Rising exchange rates, rapidly changing monetary policies, along with the lack of willing sellers of forex has negatively impacted direct foreign investment in the mining sector, Zimbabwe Miners Federation provincial chairperson has said.
Rudairo Dickson Mapuranga
Speaking to Mining Zimbabwe, ZMF chairperson of Mashonaland central Masango Mahlahla said that Zimbabwe has experienced a sharp fall in mining investments. Apparently, companies are considering the prevailing pol-economic situation that is in Zimbabwe hoping that the government will clarify on its monetary policy in order for them to invest.
“Currently the mining sector has experienced a sharp drop in foreign companies interested in directly investing in Zimbabwe mining operations. International businesses are waiting for monetary policy clarification regarding how invested capital and profit earnings will be converted back into foreign currency and repatriated to the home countries. They have noted the shortage of willing sellers within the interbank formal sector ’’, he said.

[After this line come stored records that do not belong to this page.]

## bare α-Al2O3(0001), reaction Al* + 3 CH3COOH(g) → Al vacancy holding 3 H + Al(CH3COO)3(g) at a top Al atom (originally bonded to 3 O), 1.37 nm² cell
HSE06-D3(BJ)//r²SCAN+rVV10 results
remark: r2SCAN+rVV10 missed its lab check on which materials etch
energy change of the overall reaction per etched atom: -2.06 eV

DFT results

- Pt3Pd2Cu (No. 164): DFT (PBEsol) E_form -0.07 eV per atom
- CsK2InBr4 (I4/mmm), at 4 GPa: r2SCAN-L calculated min. direct gap 2.326 eV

“International businesses who trade publicly neither operate on parallel markets nor illegal systems as it violates international laws governing foreign investment as well as shareholder agreements. Hence the reduced interest to invest in the current environment” added Mahlahla.

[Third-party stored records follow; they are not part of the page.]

compound	space group	case	method	remark	volume [Å³ per atom]
CdSnSiO5	C2/c	at 16 GPa	r2SCAN+D3(BJ)-ATM	-	10.9
HfFe5S6	P-31m	-	DFT-r2SCAN	not the ground state	14.1
Ag3Au	P63/mmc	-	r2SCAN+SOC	-	17.3
Ba2CdTeO6	R-3	+3.6% (0001) biaxial strain	DFT-r2SCAN	-	15.3
La2PdSi3	Pmm2	+1% (001) biaxial strain	DFT-r2SCAN	-	22.3
Mg3Co2Ga	P4/mmm	-	DFT-HSE06	doubtful: it relaxed to a cell whose proportions differ from the given one's by over 8%	17.3
Ge2C	I-4m2	-	vdW-DF-cx	-	15.6
HfTaNbC3	P-3m1	-	DFT-PBEsol	-	11.4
Computed values

formula & symmetry & system & theory & remark & computed bandgap [eV] & experiment \\
\hline
B₂FeTiW & Cmmm & - & r²SCAN & - & 0.00 & - \\
NiPtHg4 & P4/mmm & - & r²SCAN & - & 0.00 & - \\
Be₃F₁₂Sc₂ & P2₁3 & - & PBE0 & - & 10.24 & - \\
K₂PtI₆ (dipotassium hexaiodoplatinate) & P4/mnc & - & HSE06 & - & 1.45 & band gap 1.36 eV (powder) \\
La₂NaO₆Ta & I4/m & - & r²SCAN & - & 3.97 & - \\
TaBO4 & Pmmn & - & HSE06 & - & 4.71 & - \\
LaP3O9 & C2221 & - & an optimally tuned hybrid with spin-orbit coupling & - & 9.67 & - \\
Lu₆Sb₂V & Cmcm & - & r²SCAN & - & 0.00 & - \\
O₆RhSc₃ & R3 & - & HSE06 & - & 3.86 & - \\
AlBiO₃ & R3m & - & HSE06+D3 & - & 4.11 & - \\
CsRbPa2Se6 & Amm2 & - & r2SCANh & - & 2.00 & - \\
CuS₂Y & Pnma & - & PBE & - & 1.62 & - \\
Rb₂S₃TeZn₃ & P2₁/c & - & HSEsol & - & 3.36 & - \\
PbSSeSn & Pmc2₁ & - & HSE06 & - & 0.85 & - \\
HoTiSi & P4/nmm & - & r²SCAN & 4f levels left out & 0.00 & - \\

Mahlahla maintained that the government’s willing buyer, willing seller policy has greatly affected mining investments because banks are willing to buy foreign currency from miners but they are not willing to sell it to the same people who provide that foreign currency to them. Consequently, this affects mining operations because most mining equipment is imported, thus they need forex.
“What has greatly impacted mining businesses is the “willing buyer” “willing seller” policy implemented by RBZ. The majority of financial institutions such as Commercial Banks and International Funds Transfer Services such as Western Union are willing Buyers of forex but not willing sellers. This means that the much-needed forex is purchased and removed from the formal market whilst it’s not being replenished via sales. This further limits access to much needed foreign currency for imported mining equipment purchases” he said.
Member of Economist Round Table Zimbabwe Sifelani Jabangwe admitted that the 30 day period is not conducive enough for business as some members are advocating for its review. However, Jabangwe is convinced that access to foreign currency has improved since the willing buyer willing seller mantra was introduced.
“The 30 day period is under discussion as some feel it’s too short, then access is also improving since the full willing buyer and seller was introduced. The position has always been that the effective operation of the interbank is critical for investment to come into the economy” he said.